Researchers have used clever mathematical solutions to make a 3-D camera so simple, cheap and power-efficient that it could one day be incorporated into handheld devices such as cellphones.

Researchers at the Massachusetts Institute of Technology on Thursday said they have essentially “optimized” individual and computer interaction in a paper that will be presented at the Institute of Electrical and Electronics Engineers’ International Conference on Acoustics, Speech and Signal Processing in March.

“3-D acquisition has become a really hot topic,” Vivek Goyal, a co-author of a study said in a released statement. “In consumer electronics, people are very interested in 3-D for immersive communication, but then they’re also interested in 3-D for human-computer interaction.”

“Sensing is always hard,” Goyal said, “and rendering it is easy.”

Indeed there are already 3-D movies, andphone manufacturer HTC just recently began marketing a 3-D phone which features a 3-D display and 3-D camera. However, the camera on the HTC EVO 3D is not exactly a 3-D camera. Instead, the 3-D display is created with two separate cameras on the back of the phone that creates a binocular disparity with two 2-D images, much like the combined perception of left and right eyes.

The technology created by researchers at MIT is more like Microsoft’s Kinect, a device that lets video gamers control games with physical gestures instead of controllers and other more sophisticated depth-sensing devices.

Kinect works by producing a visual map of a scene by utilizing information about the distance to individual objects. Researchers at MIT have used Kinect’s concept of visual mapping to create a computer interface that can be used as a navigation system for miniature helicopters and holographic video transmitters and a number of other technologies.

The newly developed system uses the “time of flight” of light particles to determine depth. A pulse of infrared laser light is shot at a scene and a camera measures the time it takes for the light to return from the object at difference distances.

The concept of using “time of flight” has already been tested and is used in many depth assessment technologies. However instead of using the traditional light detection and ranging (LIDAR) system that fires a series of pulses precisely corresponding to a point in a grid and then separately measures their time of return, the new system is more efficient and affordable.

A traditional LIDAR system camera costs thousands of dollars, but researchers have come up with a system that uses only a single light detector, a one pixel camera, instead of the customary model of a series of sensors that precisely distinguishing each small photon of light.

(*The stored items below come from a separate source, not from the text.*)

ML-r2SCAN gives N12P6SeSr4 (space group I-43m) (temp. 300 K) a heat capacity at constant volume (C_v) of 1.77 MJ/(m³ K).
ML-r2SCAN predicts that BaGeN2 (space group Cmce) (at 300 K) has a heat capacity at constant volume (C_v) of 1.93 MJ/(m³ K).
ML-r2SCAN predicts that KLuO7P2 (space group P21/c) (temp. 300 K) has a heat capacity at constant volume (C_v) of 1.85 MJ/(m³ K).
ML-r2SCAN+rVV10 gives Ge2Al2S5 (space group P-3m1) (at 300 K) a heat capacity at constant volume (C_v) of 1.73 MJ/(m³ K).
A fitted model's guesses.

According to ML-r2SCAN with hybrid band edges, the interface between a-Ga0.5Ta0.5O1.45N0.36 and 4H-SiC (remark: a learned potential made the glass; this method failed a lab check) has an electron barrier of 0.1 eV. At the ML-r2SCAN with hybrid band edges level, the interface between a-Mg0.7Al0.3O1.59N0.18 and GaN (remark: a learned potential made the glass; this method failed a lab check) shows an electron barrier of 1.7 eV. According to ML-r2SCAN with hybrid band edges, the interface between a-Si0.7Sn0.3O2 and monolayer MoS2 (remark: a learned potential made the glass; this method failed a lab check) has an electron barrier of 0.9 eV. According to ML-r2SCAN with hybrid band edges, the interface between a-Hf2B2O7 and GaN (remark: a learned potential made the glass; this method failed a lab check) has an electron barrier of 2.8 eV. At the ML-r2SCAN with hybrid band edges level, amorphous Si0.9Zn0.1O1.9 on Si (remark: a learned potential made the glass; this method failed a lab check) shows an electron barrier of 2.6 eV. According to ML-r2SCAN with hybrid band edges, the interface between a-Al2Ca2O5 and GaN (remark: a learned potential made the glass; this method failed a lab check) has an electron barrier of 1.9 eV. At the ML-r2SCAN with hybrid band edges level, amorphous Y0.7Ti0.3O1.65 on Ge (remark: a learned potential made the glass; this method failed a lab check) shows an electron barrier of 2.2 eV. According to ML-r2SCAN with hybrid band edges, the interface between a-Lu0.5Ge0.5O1.5N0.17 and Ge (remark: a learned potential made the glass; this method failed a lab check) has an electron barrier of 1.9 eV. At the ML-r2SCAN with hybrid band edges level, the interface between a-Sm0.7B0.3O1.5 and GaN (remark: a learned potential made the glass; this method failed a lab check; 4f levels left out) shows an electron barrier of 2.0 eV. According to ML-r2SCAN with hybrid band edges, the interface between a-In0.8Er0.2O1.5 and monolayer MoS2 (remark: a learned potential made the glass; this method failed a lab check; 4f levels left out) has an electron barrier of -0.1 eV. According to ML-r2SCAN with hybrid band edges, the interface between a-Sn0.6P0.4O2.2 and GaAs (remark: a learned potential made the glass; this method failed a lab check) has an electron barrier of 0.2 eV. At the ML-r2SCAN with hybrid band edges level, the interface between a-Zr0.6Be0.4O1.37N0.15 and SiGe3 (remark: a learned potential made the glass; this method failed a lab check) shows an electron barrier of 1.9 eV.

Researchers said that “clever mathematic tricks” helped in creating the new affordable device.

The first tick of compressed sensing uses one light laser that passes through a series of randomly generated patterns of checkered squares, which remarkably provided enough information for algorithms to reconstruct a two dimensional visual image from light intensities measured by just a single pixel.

The number of laser flashes and also the number of checkerboard patterns needed to build a decent depth map was only 5 percent of the number of pixels needed to produce the final image, researchers said.

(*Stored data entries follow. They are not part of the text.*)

Learned estimates of DFT results for known or invented materials (not first-principles results):

* ZnCdGe2P4 (space group I-4), neutral P vacancy, P-rich: ML-r²SCAN change in net magnetisation 0.96 μ_B
* Rh2PtSb (space group P4/mmm, tetragonal), v_Pt⁰, Pt-rich: ML-r²SCAN change in net magnetisation 0.00 μ_B
* Pd3Se (space group Cmcm, orthorhombic), v_Se⁰, Se-rich: ML-r²SCAN change in net magnetisation 0.00 μ_B
* AgMg2AlSe4 (space group I-42m), neutral Mg vacancy, Mg-rich: ML-r2SCAN+rVV10 change in net magnetisation 2.17 μ_B
* Ba4Ag4Si2Se9 (space group Pbam, orthorhombic), v_Se⁰, Se-rich: ML-r2SCAN+rVV10 change in net magnetisation 0.00 μ_B
* SrCo2Sb2 (space group P4/nmm, tetragonal), v_Sb⁰, Sb-rich: ML-r²SCAN change in net magnetisation 0.47 μ_B
* LaPdSb2 (space group P4/nmm), neutral Sb vacancy, Sb-rich: ML-r2SCAN+rVV10 change in net magnetisation 0.00 μ_B
* MgV3O8 (space group Iba2), neutral V vacancy, V-rich: ML-r2SCAN+U change in net magnetisation -4.14 μ_B
* HoPSe4 (space group P-1, triclinic), v_Ho⁰, Ho-rich: ML-r2SCAN+rVV10 (remark: 4f moments left out) change in net magnetisation 1.05 μ_B
* SrAl2O4 (space group C2/m), neutral O vacancy, O-rich: ML-r2SCAN+rVV10 change in net magnetisation 0.01 μ_B
* Sc4BiCu3 (space group I4/mmm), neutral Cu vacancy, Cu-rich: ML-r2SCAN+rVV10 change in net magnetisation 0.00 μ_B
* YMn2GeN (space group Cmcm), neutral Mn vacancy, Mn-rich: ML-r²SCAN change in net magnetisation 4.18 μ_B
* AgSbS3 (space group C2/m, monoclinic), v_S⁰, S-rich: ML-r²SCAN change in net magnetisation -0.01 μ_B
* VCuSi2 (space group I-4m2), neutral Cu vacancy, Cu-rich: ML-r²SCAN change in net magnetisation -0.01 μ_B
* Al2TiO4F2 (space group Pnma), neutral F vacancy, F-rich: ML-r²SCAN change in net magnetisation 1.00 μ_B
* Cu6GaO8 (space group Fm-3m, cubic), v_Ga⁰, Ga-rich: ML-r²SCAN change in net magnetisation -1.83 μ_B
* SrBaBeO3 (space group C2/m, monoclinic), v_O⁰, O-rich: ML-r²SCAN change in net magnetisation 0.00 μ_B
* Mg2SnSiN4 (space group I-4), neutral Mg vacancy, Mg-rich: ML-r²SCAN change in net magnetisation 2.22 μ_B
* Ba4Hf3GeO12 (space group P-1, triclinic), v_Ge⁰, Ge-rich: ML-r²SCAN change in net magnetisation 0.04 μ_B
* AuTcSi (space group Pnma), neutral Au vacancy, Au-rich: ML-r²SCAN change in net magnetisation 0.00 μ_B
* BaO6 (space group Pbca, orthorhombic), v_O⁰, O-rich: ML-r2SCAN+rVV10 change in net magnetisation -0.01 μ_B
* La6NTe5 (space group C2/m, monoclinic), v_La⁰, La-rich: ML-r²SCAN change in net magnetisation 0.00 μ_B
* Sr3NiPd2O9 (space group P63/mmc, hexagonal), v_Pd⁰, Pd-rich: ML-r2SCAN+U change in net magnetisation 1.52 μ_B
* ordered Al1.5Ga1.5Sn (space group P63/mcm, hexagonal), v_Al⁰, Al-rich: ML-r²SCAN change in net magnetisation 0.00 μ_B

In comparison with the traditional LIDAR system would need to send out a separate laser pulse for every pixel. The new system is significantly more cost effective.

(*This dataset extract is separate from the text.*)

| Compound | Symmetry | Method | Poisson ratio |
|---|---|---|---|
| Ba2Ag | Pnma | ML-r2SCAN meta-GGA | 0.296 |
| Rb3Ag3Sb2 | R-3m, No. 166 | ML-r2SCAN+rVV10 | 0.305 |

Researchers used a technique called parametric signal processing to add a third dimension to the depth map. For simplicity, researchers assumed that all scene surfaces directed toward the camera were flat plane because calculation of light bouncing off a flat surface is easier than calculation of light bouncing from curved surfaces.

Researchers found that the parametric algorithm created a very accurate depth map from very limited visual information.

The algorithm created is so simple that it can run on the type of processor ordinarily found in smartphones. By contrast, to interpret data provided by the Kinect, the Xbox would need extra processing power of a graphics processing unit, a powerful but expensive special-purpose piece of hardware.

“This is a brand-new way of acquiring depth information,” said Yue Lu, an assistant professor of electrical engineering at Harvard University in a statement. “It’s a very clever way of getting this information.”

However, an obstacle of placing the newly developed system in a handheld device could be the difficulty of emitting light pulses of adequate intensity without draining the battery, Lu added.

Qualcomm, a telecom giant has awarded the MIT research team a $100,000 grant though its 2011 Innovation Fellowship program.